Tifa made an announcement that “there’s a strong possibility” that she would have retired at the end of 2018. She posted a picture of self and with a lengthy caption she kicking it off expressing that 2017 has taught her a lot and notes that “LOYALTY is almost NON-Existent” noting that, the people she had around her was only there for the “hype, fame and money.”
However, in a recent interview that took place a few weeks ago, she talked with DJ Kash about not really retiring because she was still performing despite wanting to leave the music business.
Tifa also recently paid homage to her grandmother by following in her footsteps as reported by Sun Sentinel.
“My grandma, she had a restaurant that was a big thing in Kingston. I remember when I was young we would leave school in the afternoon and we would all meet there.

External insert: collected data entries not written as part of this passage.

crystal & symmetry & theory & remark & result & measured \\
\hline
B12Zr & Fm-3m & HSEsol & - & cell parameter a 7.344 angstrom & a = 7.408 Å (cubic) \\
BBi3O9Te & P6_3 & rev-vdW-DF2 & - & cell parameter a 8.862 angstrom; c lattice constant 5.807 angstrom & a = 8.751, c = 5.898 Å (293 K, diffraction) \\
alpha-CaN2Si & - & DFT (PBE) & - & cell parameter a 5.164 angstrom; b-axis length 10.275 angstrom; c lattice constant 14.858 angstrom & a = 5.123, b = 10.207, c = 14.823 Å (150 K, diffraction, on the paper's own axes) \\
Mo2C & Pbcn & revPBE & - & cell parameter a 4.757 angstrom; b-axis length 6.080 angstrom; c lattice constant 5.239 angstrom & a = 4.731 Å (powder XRD, on the paper's own axes) \\
α-Hg3K2S8Sn2 & - & rVV10 & - & cell parameter a 19.785 angstrom; b-axis length 9.981 angstrom; c lattice constant 8.487 angstrom & a = 19.563, b = 9.853, c = 8.467 Å (single crystal, single-crystal X-ray diffraction, on the paper's own axes) \\
Ge2Na2Se6Zn & I4/mcm & PBE+D3 & - & cell parameter a 7.665 angstrom; c lattice constant 18.680 angstrom & a = 7.757, c = 18.734 Å (293 K, diffraction) \\
tetragonal SiU3 & - & MS2 & - & cell parameter a 5.870 angstrom; c lattice constant 8.422 angstrom & a = 6.02, c = 8.68 Å (tetragonal face-centered) \\
HgSb4S8 & C2/c & DFT (PBE) & - & cell parameter a 22.539 angstrom; c lattice constant 30.761 angstrom; β 104.01 deg & - \\
Mo3Sb7 & Im-3m & RPBE & - & cell parameter a 9.721 angstrom & a = 9.551 Å (cubic Ir3Ge7-type, powder X-ray diffraction) \\
Cu2O2Pb & C2/c & r²SCAN+D4 & - & cell parameter a 8.094 angstrom; b-axis length 8.259 angstrom; c lattice constant 6.018 angstrom; β 132.80 deg & a = 8.223, b = 8.289, c = 6.015 Å (diffraction, on the paper's own axes) \\
Ge2Hf3 & P4/mbm & SCAN & - & cell parameter a 7.086 angstrom; c lattice constant 3.639 angstrom & a = 7.06, c = 3.72 Å (U3Si2 type) \\
wolframite-type MnMoO4 & P2/c & PBE+D3 & D3 may have made this false & cell parameter a 4.700 angstrom; b-axis length 5.726 angstrom; c lattice constant 4.954 angstrom; β 90.65 deg & - \\
Heusler MnRh2Sn & - & HSEsol & - & cell parameter a 6.202 angstrom & a = 6.242 Å (diffraction) \\
Ba3ClO10P3 & Pca2_1 & r²SCAN+D3 & - & cell parameter a 14.186 angstrom; b-axis length 5.574 angstrom; c lattice constant 14.140 angstrom & a = 14.277, b = 5.597, c = 14.159 Å (293 K, diffraction, on the paper's own axes) \\
Sr2ZnSn2OS6 & P-421m & B3LYP & - & cell parameter a 9.852 angstrom; c lattice constant 6.489 angstrom & a = 9.664, c = 6.33 Å (tetragonal) \\
Ni3Ti-type HfPd3 & - & RPBE & - & cell parameter a 5.713 angstrom; c lattice constant 9.377 angstrom & a = 5.595, c = 9.192 Å (DO24) \\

“So I said to myself, let me re-create and build on to her legacy. I wanted to pay homage to her name, her legacy and her recipes.”
The restaurant is not just for Jamaicans however. She is being all inclusive with the menu. “That’s why we call it Dulcies Jamaican and Everything. That’s why ‘everything’ is in there. It’s Jamaican, but we do realize that we are in America, so we have to cater to everyone. So we’ll have fried chicken, oxtail, jerk chicken, but we’ll also have lasagna, chicken and waffles. I’m really excited about having a Jamaican-American brunch — that fusion and harmony and Jamaican food and American food that Floridians love.”